What the task requires –
Answer these questions from the data structures text.
1. On what type do all calculations occur?
2. According to the text, what does the word "compound" in the queue's name refer to?
3. What serves as the backing store for the queue?

Selected extract –
Export to GitHub

incremental-statistics - DataStructuresAndAlgorithms.wiki


Data Structures

All calculations occur on doubles and we primarily use double arrays and generic collections containing doubles. However, there is one custom data structure which is used exclusively as a backing queue for rolling calculation. The IndexableFixedLengthCompoundQueueOfDoubles is an optimized, indexable, fixed-length queue designed to solve two problems for event driven calculations on rolling windows. The "compound" word in the name comes from the fact that enqueue and dequeue is folded into a single Enqueue method that enqueues and, dequeues, and returns the dequeued element. A normal queue is dynamically resizing and new elements are enqued and dequed. A queue that serves as the data event caching mechanism to back rolling calculations is used in a specific pattern - data events cause both an enqueue and a dequeue at the same time. This pattern of useage can cause performace issues for normal queues if it leads to dynamic sizing and resizing. Becasue of the invariant that this queue remains fixed-size, and the only operation on the queue is a coumpound enqueue-dequeue-and-return operation, we can implement the queue very efficiently on a fixed length array with a very fast indexing scheme that continues wrapping indexes around the array and overwriting elements that are dequed. (we can use a fixed length array as the backing store and wrap indexes around the array that overwrite elements that are dequeued.)

Supplied data –
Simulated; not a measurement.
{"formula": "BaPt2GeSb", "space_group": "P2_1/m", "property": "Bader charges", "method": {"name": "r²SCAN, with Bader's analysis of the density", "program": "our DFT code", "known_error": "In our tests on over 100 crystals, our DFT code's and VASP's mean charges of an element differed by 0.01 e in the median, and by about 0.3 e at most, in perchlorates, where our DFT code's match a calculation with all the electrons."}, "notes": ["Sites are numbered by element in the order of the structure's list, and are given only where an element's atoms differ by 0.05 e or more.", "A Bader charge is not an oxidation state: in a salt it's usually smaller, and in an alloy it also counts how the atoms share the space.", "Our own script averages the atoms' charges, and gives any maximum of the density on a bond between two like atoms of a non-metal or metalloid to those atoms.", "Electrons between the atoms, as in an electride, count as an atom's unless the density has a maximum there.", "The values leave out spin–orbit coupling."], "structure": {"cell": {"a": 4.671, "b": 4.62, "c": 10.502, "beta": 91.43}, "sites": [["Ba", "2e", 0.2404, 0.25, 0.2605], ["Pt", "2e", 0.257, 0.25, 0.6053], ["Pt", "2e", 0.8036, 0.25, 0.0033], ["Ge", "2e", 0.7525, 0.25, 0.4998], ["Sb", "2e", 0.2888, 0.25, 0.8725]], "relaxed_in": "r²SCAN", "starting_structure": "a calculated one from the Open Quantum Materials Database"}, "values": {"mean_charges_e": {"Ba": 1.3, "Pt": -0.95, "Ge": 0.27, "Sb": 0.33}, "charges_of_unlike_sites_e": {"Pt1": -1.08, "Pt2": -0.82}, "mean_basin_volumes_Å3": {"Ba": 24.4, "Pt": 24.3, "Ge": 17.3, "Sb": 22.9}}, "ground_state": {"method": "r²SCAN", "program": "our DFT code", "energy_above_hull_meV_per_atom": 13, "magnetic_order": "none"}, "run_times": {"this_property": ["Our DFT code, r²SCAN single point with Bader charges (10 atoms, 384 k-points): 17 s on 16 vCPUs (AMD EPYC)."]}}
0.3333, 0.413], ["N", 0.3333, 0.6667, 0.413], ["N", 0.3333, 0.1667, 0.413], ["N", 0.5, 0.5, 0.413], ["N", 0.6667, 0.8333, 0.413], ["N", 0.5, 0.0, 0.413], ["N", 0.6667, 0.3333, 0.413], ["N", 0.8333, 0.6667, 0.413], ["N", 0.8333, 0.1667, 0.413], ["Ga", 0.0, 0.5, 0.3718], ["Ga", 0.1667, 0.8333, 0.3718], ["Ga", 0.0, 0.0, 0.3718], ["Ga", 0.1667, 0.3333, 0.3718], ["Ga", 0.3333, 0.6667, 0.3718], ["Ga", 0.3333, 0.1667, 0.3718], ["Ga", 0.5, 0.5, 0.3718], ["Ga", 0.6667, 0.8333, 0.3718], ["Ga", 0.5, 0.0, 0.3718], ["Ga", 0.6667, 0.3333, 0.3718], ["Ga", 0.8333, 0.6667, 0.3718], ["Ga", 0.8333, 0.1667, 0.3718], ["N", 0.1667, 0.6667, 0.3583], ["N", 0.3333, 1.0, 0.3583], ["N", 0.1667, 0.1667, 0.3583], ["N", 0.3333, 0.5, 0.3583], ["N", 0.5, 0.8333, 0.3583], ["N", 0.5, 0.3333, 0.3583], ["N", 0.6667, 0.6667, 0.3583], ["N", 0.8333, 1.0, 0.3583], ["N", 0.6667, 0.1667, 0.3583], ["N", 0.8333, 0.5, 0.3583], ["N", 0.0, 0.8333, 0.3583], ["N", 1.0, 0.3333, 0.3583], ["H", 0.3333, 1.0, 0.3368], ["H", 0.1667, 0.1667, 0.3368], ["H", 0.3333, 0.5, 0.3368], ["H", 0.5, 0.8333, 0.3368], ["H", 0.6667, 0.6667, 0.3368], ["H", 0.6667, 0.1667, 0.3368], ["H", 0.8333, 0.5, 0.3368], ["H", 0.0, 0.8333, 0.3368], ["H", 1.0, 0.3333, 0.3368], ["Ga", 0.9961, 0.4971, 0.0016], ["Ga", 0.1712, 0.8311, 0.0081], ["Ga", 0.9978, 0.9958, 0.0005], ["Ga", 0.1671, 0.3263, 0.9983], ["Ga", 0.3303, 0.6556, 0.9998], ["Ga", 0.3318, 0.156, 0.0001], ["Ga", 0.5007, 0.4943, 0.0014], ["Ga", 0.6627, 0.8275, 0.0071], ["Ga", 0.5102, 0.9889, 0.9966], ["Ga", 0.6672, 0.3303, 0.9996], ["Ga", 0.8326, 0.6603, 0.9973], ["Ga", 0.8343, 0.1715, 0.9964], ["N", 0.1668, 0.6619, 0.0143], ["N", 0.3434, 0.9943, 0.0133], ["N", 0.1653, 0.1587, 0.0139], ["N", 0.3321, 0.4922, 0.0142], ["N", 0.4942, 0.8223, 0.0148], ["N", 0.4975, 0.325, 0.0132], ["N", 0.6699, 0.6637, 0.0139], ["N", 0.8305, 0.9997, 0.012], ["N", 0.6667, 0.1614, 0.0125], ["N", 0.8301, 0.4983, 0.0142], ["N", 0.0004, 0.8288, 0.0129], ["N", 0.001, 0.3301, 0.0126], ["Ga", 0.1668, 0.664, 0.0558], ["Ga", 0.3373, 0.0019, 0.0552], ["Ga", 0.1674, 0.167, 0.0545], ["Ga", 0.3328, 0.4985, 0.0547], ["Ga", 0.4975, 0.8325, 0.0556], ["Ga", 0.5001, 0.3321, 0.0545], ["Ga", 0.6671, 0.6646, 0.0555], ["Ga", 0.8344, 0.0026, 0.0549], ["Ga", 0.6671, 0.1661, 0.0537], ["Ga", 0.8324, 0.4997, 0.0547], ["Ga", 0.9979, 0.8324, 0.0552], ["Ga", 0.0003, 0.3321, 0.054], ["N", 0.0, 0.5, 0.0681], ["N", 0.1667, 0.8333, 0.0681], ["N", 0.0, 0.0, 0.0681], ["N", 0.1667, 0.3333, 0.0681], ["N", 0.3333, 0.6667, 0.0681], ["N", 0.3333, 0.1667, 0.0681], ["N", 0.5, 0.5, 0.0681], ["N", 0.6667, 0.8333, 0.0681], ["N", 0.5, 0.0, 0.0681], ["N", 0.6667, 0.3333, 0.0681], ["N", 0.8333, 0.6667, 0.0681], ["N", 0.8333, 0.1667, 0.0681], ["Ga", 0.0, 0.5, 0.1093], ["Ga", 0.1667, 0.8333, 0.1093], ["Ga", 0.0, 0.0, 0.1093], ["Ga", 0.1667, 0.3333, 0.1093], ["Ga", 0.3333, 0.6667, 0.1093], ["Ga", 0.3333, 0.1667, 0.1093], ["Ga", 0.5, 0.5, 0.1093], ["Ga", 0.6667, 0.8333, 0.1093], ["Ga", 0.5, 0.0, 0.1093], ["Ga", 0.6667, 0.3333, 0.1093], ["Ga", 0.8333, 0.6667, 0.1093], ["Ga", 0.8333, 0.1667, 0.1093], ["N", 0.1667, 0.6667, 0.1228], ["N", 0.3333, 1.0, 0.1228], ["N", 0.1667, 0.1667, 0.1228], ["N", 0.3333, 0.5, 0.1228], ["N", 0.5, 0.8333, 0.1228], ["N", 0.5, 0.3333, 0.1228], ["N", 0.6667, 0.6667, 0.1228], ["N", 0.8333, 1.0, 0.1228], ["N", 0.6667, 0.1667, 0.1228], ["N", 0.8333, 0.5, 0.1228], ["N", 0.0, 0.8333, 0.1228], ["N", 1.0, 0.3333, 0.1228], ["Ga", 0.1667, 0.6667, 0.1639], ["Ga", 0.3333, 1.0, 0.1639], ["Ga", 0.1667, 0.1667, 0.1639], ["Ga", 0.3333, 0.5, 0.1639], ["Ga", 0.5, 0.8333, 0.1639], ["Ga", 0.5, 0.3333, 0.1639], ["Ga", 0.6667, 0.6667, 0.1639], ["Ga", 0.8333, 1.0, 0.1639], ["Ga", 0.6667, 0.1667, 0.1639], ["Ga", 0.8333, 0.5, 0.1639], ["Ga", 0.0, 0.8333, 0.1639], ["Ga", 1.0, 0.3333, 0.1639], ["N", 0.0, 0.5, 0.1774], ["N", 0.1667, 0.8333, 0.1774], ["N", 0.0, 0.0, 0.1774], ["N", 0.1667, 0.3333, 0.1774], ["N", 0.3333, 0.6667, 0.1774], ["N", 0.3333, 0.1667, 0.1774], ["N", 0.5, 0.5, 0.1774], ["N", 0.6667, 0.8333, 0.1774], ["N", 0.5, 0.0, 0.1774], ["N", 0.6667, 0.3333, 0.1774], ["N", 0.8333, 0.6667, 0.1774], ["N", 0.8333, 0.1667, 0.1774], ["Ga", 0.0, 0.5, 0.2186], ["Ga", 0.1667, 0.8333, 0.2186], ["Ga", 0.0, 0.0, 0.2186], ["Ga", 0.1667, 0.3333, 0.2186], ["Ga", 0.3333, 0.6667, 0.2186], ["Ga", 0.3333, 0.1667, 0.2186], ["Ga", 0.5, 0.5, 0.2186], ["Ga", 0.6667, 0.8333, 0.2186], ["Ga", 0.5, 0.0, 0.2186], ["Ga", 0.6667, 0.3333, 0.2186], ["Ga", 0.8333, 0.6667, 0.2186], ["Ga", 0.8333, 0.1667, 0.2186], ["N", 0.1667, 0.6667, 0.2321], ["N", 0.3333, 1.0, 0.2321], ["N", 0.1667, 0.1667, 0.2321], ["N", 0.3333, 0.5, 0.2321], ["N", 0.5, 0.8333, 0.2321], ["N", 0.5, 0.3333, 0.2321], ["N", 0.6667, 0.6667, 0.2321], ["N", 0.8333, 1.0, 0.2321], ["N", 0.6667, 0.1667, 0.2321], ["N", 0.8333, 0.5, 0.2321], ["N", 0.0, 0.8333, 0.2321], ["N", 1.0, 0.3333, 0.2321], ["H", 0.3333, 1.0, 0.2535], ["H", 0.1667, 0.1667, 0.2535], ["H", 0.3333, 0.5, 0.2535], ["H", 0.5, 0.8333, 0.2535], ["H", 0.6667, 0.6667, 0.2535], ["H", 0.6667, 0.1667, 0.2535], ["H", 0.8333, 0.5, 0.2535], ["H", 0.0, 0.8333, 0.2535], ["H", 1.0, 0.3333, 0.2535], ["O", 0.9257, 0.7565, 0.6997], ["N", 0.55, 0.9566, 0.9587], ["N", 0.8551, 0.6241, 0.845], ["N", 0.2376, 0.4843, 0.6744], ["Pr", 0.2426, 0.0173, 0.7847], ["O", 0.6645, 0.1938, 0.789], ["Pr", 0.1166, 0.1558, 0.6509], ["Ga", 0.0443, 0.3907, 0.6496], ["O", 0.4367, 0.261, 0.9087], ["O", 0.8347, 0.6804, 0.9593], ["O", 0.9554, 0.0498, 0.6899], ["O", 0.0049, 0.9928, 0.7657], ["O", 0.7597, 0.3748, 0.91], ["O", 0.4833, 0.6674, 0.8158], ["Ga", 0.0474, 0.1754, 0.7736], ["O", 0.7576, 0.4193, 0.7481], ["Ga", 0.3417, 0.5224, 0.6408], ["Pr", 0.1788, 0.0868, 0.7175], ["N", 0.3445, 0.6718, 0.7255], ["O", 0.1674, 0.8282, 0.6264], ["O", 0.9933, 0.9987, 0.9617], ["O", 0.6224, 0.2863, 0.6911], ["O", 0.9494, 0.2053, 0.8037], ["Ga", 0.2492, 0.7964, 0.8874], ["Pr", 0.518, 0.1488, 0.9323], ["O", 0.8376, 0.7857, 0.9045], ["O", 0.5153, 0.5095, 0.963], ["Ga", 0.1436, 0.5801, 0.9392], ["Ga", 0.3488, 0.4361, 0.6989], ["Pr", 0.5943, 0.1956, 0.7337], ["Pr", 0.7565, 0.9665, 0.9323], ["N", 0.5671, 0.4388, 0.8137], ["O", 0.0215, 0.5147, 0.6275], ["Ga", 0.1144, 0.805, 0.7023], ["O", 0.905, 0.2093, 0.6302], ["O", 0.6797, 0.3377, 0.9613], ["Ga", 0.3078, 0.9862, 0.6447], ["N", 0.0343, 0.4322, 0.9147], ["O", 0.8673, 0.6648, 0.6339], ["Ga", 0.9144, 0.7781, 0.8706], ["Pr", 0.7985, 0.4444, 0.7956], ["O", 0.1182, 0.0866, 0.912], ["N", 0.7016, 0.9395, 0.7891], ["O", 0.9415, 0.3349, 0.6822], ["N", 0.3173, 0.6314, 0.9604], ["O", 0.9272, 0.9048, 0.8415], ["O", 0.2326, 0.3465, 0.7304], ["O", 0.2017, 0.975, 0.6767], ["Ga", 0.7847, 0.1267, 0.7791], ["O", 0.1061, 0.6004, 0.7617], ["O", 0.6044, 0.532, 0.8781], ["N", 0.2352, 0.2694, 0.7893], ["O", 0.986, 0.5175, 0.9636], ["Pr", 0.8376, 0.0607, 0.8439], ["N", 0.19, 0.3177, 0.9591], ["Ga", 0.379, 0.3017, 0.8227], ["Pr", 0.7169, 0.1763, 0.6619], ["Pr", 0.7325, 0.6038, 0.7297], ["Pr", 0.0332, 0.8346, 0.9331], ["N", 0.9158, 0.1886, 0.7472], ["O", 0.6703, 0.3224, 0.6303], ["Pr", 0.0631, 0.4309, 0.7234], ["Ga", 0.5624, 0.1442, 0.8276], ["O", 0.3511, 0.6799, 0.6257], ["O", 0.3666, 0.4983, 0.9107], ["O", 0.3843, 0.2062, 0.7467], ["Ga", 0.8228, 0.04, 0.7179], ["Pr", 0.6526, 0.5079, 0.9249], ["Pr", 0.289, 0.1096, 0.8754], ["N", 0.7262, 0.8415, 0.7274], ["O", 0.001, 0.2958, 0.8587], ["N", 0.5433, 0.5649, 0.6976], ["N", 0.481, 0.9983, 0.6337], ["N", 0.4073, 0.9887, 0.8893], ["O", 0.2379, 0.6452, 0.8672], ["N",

Final answer –
1. Doubles.
2. Enqueue and dequeue are folded into a single Enqueue method that enqueues, dequeues, and returns the dequeued element.
3. A fixed-length array.